Ortego-owned Inditex pumps $9.2 million into social welfare

The Ortega family-owned Spanish fashion giant Inditex, best known for its high street retail chain Zara, will give €8.5 million ($9.2 million) to the Catholic Church’s charitable organisation Caritas Spain for social employment and circular economy efforts.

Pablo Isla (pictured), 56, executive chairman of Inditex, agreed to extend two collaboration agreements for three years to support an employment programme for people at risk of social exclusion and a clothing collection drive. The programme has enabled more than 2,500 people at risk of social exclusion in Spain to find work thanks in part to the €11.5 million ($12.4) earmarked for the project by Inditex since 2011.

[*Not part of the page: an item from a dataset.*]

-2.71, "reaction_energy_eV": {"r²SCAN+rVV10": -5.98, "rev-vdW-DF2": -5.35, "optB88-vdW": -5.3, "spread": "0.68 eV (11%)"}, "vibrations": "calculated", "notes_on_the_results": {"doubts": ["No barrier was found on the path to its product, so its rate is an upper limit.", "Its reaction energy is that of a lower form of the product, to which no way was calculated."]}}, "log10_rate_of_the_fastest_reaction_per_site_per_second": {"r²SCAN+rVV10": [4.2, 4.2, 4.1], "rev-vdW-DF2": [4.2, 4.2, 4.1], "optB88-vdW": [4.2, 4.2, 4.1], "spread": [0.0, 0.0, 0.0]}, "other_reactions": [{"equation": "MoO₂Cl₂ → MoOCl* + O* + Cl*, in which further bonds part too", "doubts": ["Some of these results are doubtful; see the notes after them."], "r²SCAN+rVV10": {"top_eV": -5.16, "reaction_energy_eV": -6.15}, "notes_on_the_results": {"doubts": ["Another proposed path, which might be lower, came to nothing in DFT.", "One of its bonds parts where no saddle was located, so its saddle is that of another stage.", "Bonds other than its own changed too, and the energies include that."]}}], "notes_on_the_results": {"doubts": ["The bound molecule has a bond far longer than in the gas (Mo–Cl, by 27%), so it's only loosely called whole.", "The single point of the bound molecule has a force of 0.18 eV/Å, where the run that made its structure had 0.02. That run had no spin, and the single point has moments."]}}, "SiO₂": "It isn't given here."}, "inhibitor_on_the_clean_surfaces": {"Mo(110)": {"cell": "1.12 nm², 64 atoms before the gas, 3×3 k-points and 510 eV", "doubts": ["Some of these results are doubtful; see the notes after them."], "whole_molecule": {"held_by": "2 bonds between its N and the face's Mo, 2 bonds between its Si and the face's Mo and 2 bonds between its C and the face's Mo", "shortest_distances_Å": {"its N to the face's Mo": 2.25, "its Si to the face's Mo": 2.76, "its C to the face's Mo": 2.63}, "its_most_stretched_bond": "Si–N, by 16%", "bader_charge_of_the_bound_molecule_e": -0.75, "binding_energy_eV": {"r²SCAN+rVV10": -1.84, "rev-vdW-DF2": -1.55, "optB88-vdW": -1.46, "spread": "0.38 eV (21%)"}, "vibrations": "calculated", "desorption": {"log10_prefactor_per_second_at_400_C": 21.1, "log10_rate_constant_per_second": {"r²SCAN+rVV10": [3.5, 7.4, 9.9], "rev-vdW-DF2": [6.2, 9.6, 11.7], "optB88-vdW": [7.1, 10.3, 12.2], "spread": [3.6, 2.9, 2.3]}}}, "fastest_reaction_by_r²SCAN+rVV10_at_400_C": {"equation": "SiMe₂(NMe₂)₂ → C₆H₁₇N₂Si* + H*, by C–H scission", "doubts": ["Some of these results are doubtful; see the notes after them."], "sort": "scission of one of its C–H bonds", "lengths_at_its_top_Å": {"C–H, parting": 1.44}, "bader_charge_of_the_gas's_atoms_at_its_end_e": -1.15, "barrier_eV": {"r²SCAN+rVV10": 0.31, "rev-vdW-DF2":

The renewal adds impetus to the installation of clothing collection containers across Spain, adding to the 1,800 already placed in cities since 2016, which enabled the collection of more than 48,000 tonnes of clothing for charity or recycling.

Inditex traces its roots back to 1963 and a workshop making women’s clothing owned by Amancio Ortega, 83, and his late wife Rosalia Mera. Inditex is now one of the world's largest fashion retailers, with eight brands—Zara, Pull & Bear, Massimo Dutti, Bershka, Stradivarius, Oysho, Zara Home and Uterque—selling in 202 markets through its online platform or its 7,000 stores in 96 markets.

Isla won the Top Non-Family Director Award at the CampdenFB European Families in Business Awards 2018.

Benetton fires photographer over bridge remark

Luciano Benetton (pictured) has apologised to the families of the victims and fired the photographer behind the clothing brand’s provocative advertising campaigns following insensitive comments about the deadly Morandi Bridge collapse.

The Italian family business disassociated itself from Oliviero Toscani’s remarks and acknowledged “the impossibility of continuing the professional relationship with its creative director.”

Toscani reportedly said on Italy’s national broadcaster RAI, “Who cares about a bridge collapse?” when asked to comment on a photograph of the Benettons with members of the Sardines political movement. He later tweeted an apology for his “extrapolated and confused words”.

The Benetton family faced severe public and political criticism over the collapse of the Morandi Bridge in Genoa, which claimed 43 lives in 2018. The bridge was operated by a unit of Atlantia, the construction and toll-road subsidiary controlled by the Benettons.

Frederick Koch, US philanthropist, dies aged 86

Frederick Koch is being remembered as the discreet Koch brother who distanced himself from the family business and used his family’s oil wealth to benefit the arts.

Frederick Robinson Koch died of heart failure in his Manhattan home on 12 February at the age of 86. Born in Wichita, Kansas, he was named after his father Fred C Koch, founder of the oil refinery which became Koch Industries, and his mother Mary Clementine, née Robinson. He was the eldest of four brothers, followed by Charles, David, who died aged 79 last August, and Bill. The Harvard graduate enlisted in the US Navy and studied chemical engineering at Massachusetts Institute of Technology. However, a court battle in the 1980s with Charles and David over inherited stock for control of the $110 billion family business led to a $25 million settlement and estrangement between the two camps.

In contrast to Charles and David’s support for libertarian causes, Frederick Koch devoted his life to the arts and historical preservation. The Frederick R Koch Collection he donated to Yale was a major archive of music and literary manuscripts, drawings and correspondence he bought at auctions of European, UK and US composers, authors and artists from the 17th to 20th centuries.

His portfolio of manor houses included an Austrian castle once owned by Archduke Franz Ferdinand and used by Koch as a summer retreat.

Koch anonymously underwrote the $2.8 million construction of the Swan Theatre (pictured) he had built for the Royal Shakespeare Company (RSC) in Stratford-upon-Avon, which opened in 1986. Gregory Doran, artistic director at the RSC, said without Koch’s support the theatre would not have been built.

“Fred was a gentleman and an aesthete,” Doran said.

“His passion for plays of the Jacobethan repertoire found its precise realisation in the building of the Swan, a ‘golden round’ which remains quite the most beautiful theatre in the world.”